During the first quarter of 2018, the Internal Revenue Service concluded an examination of the Company’s federal income tax return for 2012 with no material impact on the financial statements. In November 2017, the Company was notified of an examination of its federal income tax return for 2015. The Company cannot reasonably determine if this examination, or any state and local tax examinations, will have a material impact on its financial statements and cannot predict the timing regarding resolution of these tax examinations. The Company believes it is reasonably possible that, in the next 12 months, the amount of unrecognized tax benefits related to the resolution of federal, state and foreign matters could be reduced by $4.4 million to $6.6 million as audits close and statutes expire.

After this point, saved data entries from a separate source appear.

Calculated properties

We ran DFT-r2SCAN on a substitutional phosphorus impurity at the zinc site in OZn (charge state +3) (remark: such values missed their lab check) and found that its O 1s binding-energy shift from the defect-free crystal in the initial-state approximation (average of 4 atoms 1.6 Å from the defect center) is 2.63 eV and its O 1s initial-state CLS (binding-energy scale, perfect-crystal reference) of one atom at a distance of 3.3 Å from the defect centre is 1.30 eV.
When an O atom (neighbours Ga at 1.88 Å (which has 4 O), Zn at 1.98 Å (4 O), In at 2.24 Å (7 O); 2.75 Å from the defect) at an O vacancy (charge +1; the missing O was bonded to 1 In, 2 Ga and 1 Zn; nearest metals Ga at 1.8 Å, Ga at 1.9 Å, In at 2.7 Å, Zn at 2.9 Å and Zn at 3.7 Å) in amorphous InGaZnO4 of low density (5.24 g/cm³) is calculated with LAK on r2SCAN geometries (remark: a learned potential made the glass; this form is never the stable one in HSE06), the local s spin magnetization inside the PAW sphere is 0.004 electrons and the p-orbital spin population in the atom's PAW sphere is 0.065 electrons.
We ran r2SCAN+rVV10 on the reaction SiH3(NSi2H6) → SiH3* + NSi2H6* on bare Cu(111) (0.88 nm² cell) and found that its Si–N separation at the saddle point for the bond that breaks is 2.51 angstrom and its lower limit of the transition-state imaginary frequency is 244 cm-1.
We ran r2SCAN on r2SCAN+rVV10 geometries on a Si atom (in C4H12NSi; bonded to N and 2 C, and to O of the surface) of the adsorbed product of the step O-H* + SiMe2(NMe2)2 → O-SiMe2(NMe2)* + HNMe2 on amorphous SiO2 with 4.1 OH per nm² (coverage 0.69 per nm²) (remark: one small patch, and a learned potential made the glass; the surface is metastable, as it has a lower form; the product may have lower forms) and found that its Bader effective charge of silicon in the ground state is 2.96 e, its final-state Bader charge of Si, including the core-hole charge is 2.44 e and its extra electrons in the adsorbate's Bader volumes with the core hole relative to the ground state (overestimate of charge transfer) is 0.21.
When an O atom (bonded to 4 In; 3.44 Å from the defect) at an O vacancy (charge +2; the missing O was bonded to 3 In; nearest metals In at 2.2 Å, In at 2.6 Å, In at 2.7 Å, In at 3.4 Å and In at 3.7 Å) in In2O3 (amorphous) is calculated with DFT-r2SCAN (remark: not checked against measurements; a learned potential made the glass; includes a lasting rearrangement of the glass; without the cell's charged background, about 0.2 eV higher per unit of positive charge; with the core hole its sign may differ), the initial-state O 1s core-level binding energy shift relative to the O average in the defect-free film is 0.69 eV and the initial-state oxygen 1s core-electron binding energy minus that of the same atom without the defect is 0.31 eV.
When the reaction RuO4 → RuO3* + O* at a full inhibitor layer of 3-hexyne (bound by hexyne → C6H9* + ½ H2; 3.2 per nm²) on bare ruthenium(0001) (1.57 nm² surface unit cell, gas-phase pressure of 10 Pa) is calculated with transition-state theory on rev-vdW-DF2//r2SCAN+rVV10 (remark: not checked against measurements; from a constrained structure, not a true saddle; its electronic state is in doubt; the adsorbed precursor is ionized, so this holds only at about one per cell; the top may be a constrained point on the way into the layer; with estimated vibrations), the log10 of the net rate per site in s⁻¹ at 150 °C, ignoring competing reactions is 4.3, the log10 of the net rate per site in s⁻¹ at 250 °C, ignoring competing reactions is 4.2 and the log10 of the net rate per site in s⁻¹ at 350 °C, ignoring competing reactions is 4.0.
When the electron-induced loss of a singly charged bromine cation from gas-phase TeOBr leaving neutral TeO and 2 free electrons is calculated with ωB97M-V//ωB97X-D3(BJ) (remark: not checked against measurements), the thermodynamic energy threshold E_thr at 0 K is 13.67 eV.
We ran HSE06 on r2SCAN geometries on an O atom (neighbours Zn at 1.89 Å (which has 2 O), Zn at 1.97 Å (4 O), Zn at 1.99 Å (4 O), Zn at 2.03 Å (4 O); 3.07 Å from the defect) at an O vacancy holding one H (charge 0; as H on metal; the missing O was bonded to 1 Ga and 3 Zn; nearest metals Zn at 1.8 Å, Ga at 1.9 Å, Zn at 2.2 Å, Zn at 2.7 Å and Zn at 3.5 Å) in amorphous multicomponent oxide with In, Ga and Zn cations in a mole ratio of 1:3:6 (remark: not checked against measurements; a learned potential made the glass; it may ionize in a larger cell; this form is never the stable one in HSE06) and found that its one-third of the trace of the ¹⁷O hyperfine tensor is -50.5 MHz, its principal ¹⁷O HFCC (smallest in magnitude) is -40.4 MHz, its principal ¹⁷O HFCC (middle in magnitude) is -40.7 MHz and its ¹⁷O hyperfine tensor eigenvalue of greatest magnitude is -70.5 MHz.
We ran scalar-relativistic MP2 on a neutral Be atom interacting with a neutral Y atom in vacuum (lowest state found, referenced to the free atoms) (remark: not checked against measurements) and found that its pair interaction energy at an interatomic distance of 0.35 Å is 980.3 eV, its pair interaction energy at an interatomic distance of 0.4 Å is 701.5 eV, its pair interaction energy at an interatomic distance of 0.45 Å is 511.2 eV, its pair interaction energy at an interatomic distance of 0.5 Å is 380.5 eV, its pair interaction energy at an interatomic distance of 0.6 Å is 224.8 eV and its pair interaction energy at an interatomic distance of 0.7 Å is 141.9 eV.
We ran transition-state theory on HSE06-D3(BJ)//r2SCAN+rVV10 on the reaction Hf(OiPr)4 → Hf(OiPr)3* + OiPr* (Hf(OiPr)4 = tetraisopropoxohafnium) on amorphous Al2O3 with 7.2 OH per nm² (2.22 nm² cell, gas at 10 Pa) (remark: r2SCAN+rVV10 missed its lab check on sticking probabilities; a higher saddle may lie on the way; an unconfirmed saddle; includes a surface proton's move; one patch of a glass that a learned potential made; other bonds change too; the saddle may be that of another motion; the slab has a lower form; with estimated vibrations) and found that its log10 k_fwd (k_fwd in s⁻¹, adsorbed reactant) at 250 °C is 11.4.
When TiSi2 (Fddd) (C54 structure, axes b < a < c, in biaxial tension in (100), equal strains in the plane, free along its normal) is calculated with DFT-r2SCAN (remark: past the first instability in r2SCAN), the min. phonon freq. (10% biaxial strain, small-supercell q-points, excl. Γ acoustic modes, imaginary if < 0) is -0.95 THz and the min. phonon freq. (12% biaxial strain, small-supercell q-points, excl. Γ acoustic modes, imaginary if < 0) is -3.73 THz.
We ran RPBE//rev-vdW-DF2 on the elementary step cyclo[CH(CH2CH3)CH2CH2CH2CH2]* ⟶ cyclo[C(CH2CH3)CH2CH2CH2CH2]* + H* on the Ru/Si-terminated (110) facet of RuSi in the CsCl structure and found that its saddle-point energy with respect to the gaseous reactant is 2.23 eV.
We ran B2GP-PLYP-D3(BJ)//ωB97X-D3(BJ) on the gas-phase dissociative ionization e⁻ + Ti(OMe)4(OH2) → Ti(OMe)4 + H2O⁺ + 2 e⁻ (remark: not checked against measurements) and found that its thermodynamic energy threshold E_thr at 0 K is 12.81 eV.
When the reaction P-O + NH3 → P-NH2 + H-O of one molecule with one P-O bond in phosphosilicate glass (P/Si molar ratio 0.125, simulated as Si32P4O74) (one bond selected for low E_TS, r = 1.58 Å, CN(attacked P) = 4 O, CN(leaving O) = 2 P, θ(P–O–P) = 132°) is calculated with rev-vdW-DF2 on r2SCAN+rVV10 geometries (remark: barely checked against measurements; the glass is a bond-switching model; other bonds change too; probably about 0.2 eV too low, to judge by coupled cluster on molecules; includes the molecule's move from another atom, where it may react more easily), the energy barrier relative to the most stable pre-reaction complex at the bond is 1.86 eV.
When an O atom (of a hydroxyl; neighbours In at 2.21 Å (which has 6 O), In at 2.25 Å (5 O); H at 0.977 Å; 0.98 Å from the defect) at interstitial H (charge +1; as a hydroxyl; nearest metals Ga at 2.4 Å, In at 2.6 Å, In at 2.7 Å, In at 2.9 Å and In at 3.0 Å) in amorphous multicomponent oxide with In, Ga and Zn cations in a mole ratio of 1:2:1 is calculated with LAK ΔSCF on r2SCAN geometries (remark: a learned potential made the glass; without the cell's charged background, about 0.2 eV higher per unit of positive charge), the O 1s core-level shift (CLS) from the mean O binding energy in the pristine film is 0.92 eV.
When a shorted capacitor of tetragonal (P4mm) PbTiO3 (001) between SrO-ended SrRuO3(001) electrodes (13 cation planes thick, ending in TiO2, cubic perovskite SrRuO3 strained to fit the film, abrupt single-domain model, polarity named as it started, at the interface that the polarization points toward) is calculated with r2SCAN+rVV10 (remark: not checked against measurements; the film lost most of its polarization as it relaxed), the interface distance d from the film's terminal cations to the electrode's first atomic layer is 1.92 angstrom, the buckling of the first electrode layer is 0.08 angstrom, the areal Bader charge density of the nearer half of the electrode is 0.87 e/nm², the mean Bader charge q_Bader of the film's outermost O is -1.29 e and the maximum height of the film's O atoms above its outermost cation plane is -0.04 angstrom.
We ran LAK on r2SCAN geometries on an O atom (bonded to 4 In; 3.62 Å from the defect) at interstitial H (charge -1; as a hydroxyl; nearest metals Zn at 2.6 Å, In at 2.7 Å, In at 2.8 Å, Zn at 2.9 Å and In at 3.1 Å) in amorphous In-Zn-O with In:Zn = 2:1 (remark: such values missed their lab check; a learned potential made the glass; it may ionize in a larger cell; metals trap two of the electrons, and in HSE06 such forms are almost never as stable as charge +1) and found that its nuclear quadrupole coupling constant C_Q of ¹⁷O is -1.58 MHz.
When gaseous PMe3 (name: trimethylphosphine) is calculated with PBE0-D3(BJ)//ωB97X-D3(BJ) (remark: not checked against measurements), the adiabatic ionization energy is 7.58 eV.
We ran r2SCAN+rVV10 on wurtzite AlN with B on 16.7% of the cation sites ((0001) film at 0% biaxial strain, one quasi-random Al40B8N48 cell) and found that its volume per cation site is 19.10 Å3, its axial ratio c/a is 1.604, its mean wurtzite u value is 0.3813 and its (σ_xx + σ_yy)/2 with z along the plane normal, tensile positive is 0.0 GPa.
We ran dielectric-dependent range-separated hybrid r2SCAN on Cl on Zr's site in free-standing monolayer ZrNCl (β) (remark: the same atoms are lower as another defect; such values missed their lab check) and found that its E(-1/-2) - E_VBM is 3.38 eV, its E_CBM - E(-1/-2) is 0.50 eV and its defect level ε(-1/-2) with respect to the vacuum level is -4.59 eV.
When O2 on the 0.5 ML threefold-O (2×1) precovered W(110) surface (coverage 0.88 per nm², reacted: split into 2 × O (on W), 1 O-O bond opened) is calculated with vdW-DF2 (remark: not checked against measurements; other products may be lower), the E_ads for reactive adsorption from the gas phase (negative if exothermic) is -7.41 eV.
We ran r2SCAN-D4//ωB97X-D3(BJ) on dissociative ionization of gas-phase NiFCl by electron impact to give NiF⁺ + Cl + 2e⁻ (remark: not checked against measurements) and found that its thermodynamic energy threshold E_thr at 0 K is 13.68 eV.
We ran r2SCAN ΔSCF on an O atom (neighbours Zn at 2.01 Å (which has 4 O), In at 2.09 Å (6 O), In at 2.13 Å (6 O), In at 2.35 Å (6 O)) in amorphous In-Zn-O with In:Zn = 5:1 (defect-free, melt-quenched sample 1) (remark: not checked against measurements; a learned potential made the glass) and found that its O 1s core-level shift (CLS) from the mean O binding energy in the pristine film is 0.11 eV.
We ran RPBE//rev-vdW-DF2 on the reaction cyclo[C(C)CHCHCHCH]* → CHCHCHCHCC* on Mo(110) and found that its activation energy from the adsorbed reactant is 0.42 eV.
When a single interstitial Cu atom in a-La2Hf2O7 (total charge +2, E_F halfway between the band edges, sample mean over cells with the metal at each cell's lowest-energy site) is calculated with DFT-r2SCAN (remark: not checked against measurements; a learned potential made the glass), the insertion energy relative to bulk Cu is 1.83 eV and the dissolution energy with respect to a free Cu atom is -2.07 eV.
We ran PBE0-D3(BJ)//ωB97X-D3(BJ) on the gas-phase dissociation IrH(CO)2 → Ir(CO)2 + H (remark: not checked against measurements; includes a large, rough spin-orbit shift) and found that its energy required to break the bond at T = 0 K is 2.76 eV.
When adsorbed CH2N on the aluminum-terminated (001) surface of θ-phase CuAl2 precovered by 8.2 nitrogen atoms per square nanometer (lateral cell area: 1.46 nm²) is calculated with rev-vdW-DF2 (remark: the surface itself rearranges; the layer rearranges into a higher form than its reference, and a lower one may exist; the search may have missed a lower arrangement of the layer; may include a further rebuilding of the surface), the shortest interfacial C–Al bond, adsorbate C to surface Al is 2.00 angstrom, the shortest interfacial N–Al bond, adsorbate N to surface Al is 1.81 angstrom, the length of the C–H bond in the adsorbed state is 1.11 angstrom and the length of the C–N bond in the adsorbed state is 1.48 angstrom.
We ran ωB97M-V//PBE0-D3(BJ) on the gas-phase reaction ZrBr → Zr + Br (remark: not checked against measurements; spin-orbit coupling is treated only roughly; a ground state's spin is unsure) and found that its BDE at 298 K is 380.7 kJ mol⁻¹, its Gibbs free energy of reaction at 298 K and 1 bar is 354 kJ mol⁻¹, its Gibbs free energy of reaction at 500 K and 1 bar is 335 kJ mol⁻¹ and its Gibbs free energy of reaction at 700 K and 1 bar is 316 kJ mol⁻¹.
When a polar o-phase (Pca21) HfO2 (101) film with 4 layers of metal ions and vacuum on both sides (P along c, adsorption of 1 OH⁻ on the P+ surface and 1 H⁺ on the P− surface per 36 Å²) is calculated with r2SCAN+rVV10 (remark: not checked against measurements), the polar displacement at the film center normalized to the bulk value (along the bulk polar direction) is 128 %, the modulus of the in-plane polar displacement u_IP (cations relative to anions, slab centre) is 0.241 angstrom and the mid-film polar displacement δ_z (cations relative to anions, z toward the positive face) is 0.278 angstrom.
When the reaction CoBr2(g) + e⁻ → CoBr⁻(g) + Br(g) is calculated with CCSD(T)//ωB97X-D3(BJ) (remark: not checked against measurements; a ground state's spin is unsure), the thermodynamic energy threshold E_thr at 0 K is 2.19 eV.
When an O atom (bonded to 2 In and 1 Zn at 1.85 to 2.16 Å) in amorphous multicomponent oxide with In, Ga and Zn cations in a mole ratio of 2:1:1 (defect-free, melt-quenched sample 7) is calculated with HSE06 on r2SCAN geometries (remark: such values missed their lab check; a learned potential made the glass), the nuclear quadrupole coupling constant C_Q of ¹⁷O is 4.53 MHz.
We ran ωB97M-V//ωB97X-D3(BJ) on gaseous ZnMe(thf) (name: methyl(tetrahydrofuran)zinc) (remark: not checked against measurements) and found that its adiabatic electron affinity (anion is a weakly bound complex of fragments) is 0.84 eV.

In the fourth quarter of 2017, the Company recorded tax expense of $8.3 million that represents what it believes is the impact of the enactment of the Tax Act.  The expense was based on currently available information and interpretations, which are continuing to evolve, and as a result, the expense is considered provisional. The Company has continued to analyze additional information and guidance related to the Tax Act as supplemental legislation, regulatory guidance, or evolving technical interpretations become available.  Based on supplemental guidance issued during 2018, the Company recorded a tax benefit of $0.5 million during the first quarter. The Company will continue to refine such amounts within the measurement period as provided by Staff Accounting Bulletin No. 118 and expects to complete its analysis no later than the fourth quarter of 2018.